--- DOCUMENT SEGMENT Enclosed Below ---
As is clear from the docments submitted to the Court and the submissions made by the Swedish Government at the hearing, the actions in the main proceedings do not constitute insolvency proceedings but were brought after Copperhill had been subject to a company reconstruction order. In any event, it must be held, as the European Commission observes, that those actions do not concern the exclusive prerogative of the liquidator to be exercised in the interests of the general body of creditors, but of rights which ÖFAB is free to exercise in its own interests.

26

Therefore, it must be held that the actions at issue in the main proceedings fall within the scope of Regulation No 44/2001.

27

In order to answer the first three questions, it must be observed that, according to settled case-law, the concepts of ‘matters relating to contract’ and ‘matters relating to tort, delict or quasi-delict’ in Article 5(1) and (3) of Regulation No 44/2001 must be interpreted independently, by reference to its scheme and purpose (see, to that effect, Joined Cases C-509/09 and C-161/10 eDate Advertising and Martinez [2011] ECR I-10269, paragraph 38 and the case-law cited).

28

Second, in so far as Regulation No 44/2001 now replaces, in the relations between Member States, the Convention of 27 September 1968 on Jurisdiction and the Enforcement of Judgments in Civil and Commercial Matters (OJ 1978 L 304, p. 36), as amended by the successive conventions relating to the accession of new Member States to that convention (‘the Brussels Convention’), the interpretation provided by the Court in respect of the provisions of the Brussels Convention is also valid for those of the regulation whenever the provisions of those Community instruments may be regarded as equivalent (see, inter alia, eDate Advertising and Martinez, paragraph 39 and the case-law cited).
--- End of Enclosed DOCUMENT SEGMENT ---
**DIRECTIONS FOR THIS TASK:**
According to the court text on Regulation No 44/2001, what had Copperhill been subject to before the actions in the main proceedings were brought?
--- DATA EXCERPT Enclosed Below ---
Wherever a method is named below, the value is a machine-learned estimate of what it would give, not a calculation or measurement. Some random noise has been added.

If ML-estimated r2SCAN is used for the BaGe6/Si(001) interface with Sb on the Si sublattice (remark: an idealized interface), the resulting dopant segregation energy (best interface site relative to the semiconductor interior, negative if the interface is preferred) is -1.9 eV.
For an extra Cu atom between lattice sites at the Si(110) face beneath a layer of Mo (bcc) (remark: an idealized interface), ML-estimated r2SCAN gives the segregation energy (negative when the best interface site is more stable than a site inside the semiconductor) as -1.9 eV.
--- End of Enclosed DATA EXCERPT ---
**ANSWER TO THE PROBLEM:**
A company reconstruction order.